The downside is that it puts a strain on the city’s planning department staff and sometimes permits are delayed as a result, he said. That creates increased staffing expenses to keep up with the demand.
“We are a booming community and we see that in our fees and on the demand in development services.”
McClure’s presentation materials include a full outline of revenue and expenses, as well as the capital budget, for this year and last, with explanatory notes, attached below.
Another positive revenue story, he said, is an uptick in transit use.
“Last year we lowered the barrier and made one $2 fee from Balfour to Trail.

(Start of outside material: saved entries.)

Computed values

Formula & Symmetry & Case & Theory & Ionization energy [eV] \\
\hline
InGa2Al2Sb5 & Cm & (010) surface, 4.4 Å film & DFT (r2SCAN) & 5.17 \\
CuAsSe₂ (100) surface & No. 33 & film 3.8 angstroms in thickness & DFT (r2SCAN) & 5.20 \\
AuO (gold oxide) & No. 88 & (110) facet, film 7.2 angstroms in thickness & hybrid DFT (HSE06) & 6.45 \\
MgZn2S2Se & Imm2 & (100) surface, 7.8 Å film & DFT (r2SCAN) & 6.25 \\
AgCd2GaSe4 & I-42m & (100) surface, 9.0 Å film & DFT-LDA & 5.79 \\
Sr2CeO4 & Pbam & (100) surface, 15.2 Å film & hybrid DFT (HSE06) & 5.85 \\
baryte (BaSO₄) & - & (100) facet, film 13.3 angstroms in thickness & DFT-LDA & 5.49 \\
ZrHfS₂Se₂ & No. 12 & 2D slab, 5 layers thick & HSE03 & 6.35 \\
wolframite-type TaGaO₄ (001) surface & - & film 12.4 angstroms in thickness & DFT (r2SCAN) & 7.18 \\
Ti2TeSe6 & - & Po substituting for Te in a sheet, 1 in 5 & HISS & 6.18 \\
BeTlCl3 & C2/m & (110) surface, 13.5 Å film & HSEsol & 7.72 \\
RhBaO₆I (11-20) surface & No. 149 & film 5.2 angstroms in thickness & DFT (PBEsol) & 5.37 \\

We are seeing this difference in rider numbers and sales of passes.”
One challenge on the expense side is that the snow removal budget has already been used up this year.
McClure said funding for November and December snow plowing will come from other projects that are under budget and from the increased building development revenues.
McClure also cited increased labour-relations legal costs related to the fire department arbitration case that was concluded this year.
The city has almost $20 million in capital expenses budgeted for 2018 (as opposed to $18 million last year), partly because of the Hall Street project, McClure said, adding that the Hall Street work has been funded through grants from senior governments and from the city’s water and sewer reserve funds.
McClure’s description of capital budget activities includes new bylaw enforcement software, engineering work on the library and police building, Cottonwood Falls redevelopment work, the relining of 3.8 kilometres of sewer line, completion of the emergency water source intake in Kootenay Lake, new outdoor exercise equipment in Lakeside Park, and a variety of other public works and utility upgrades and construction.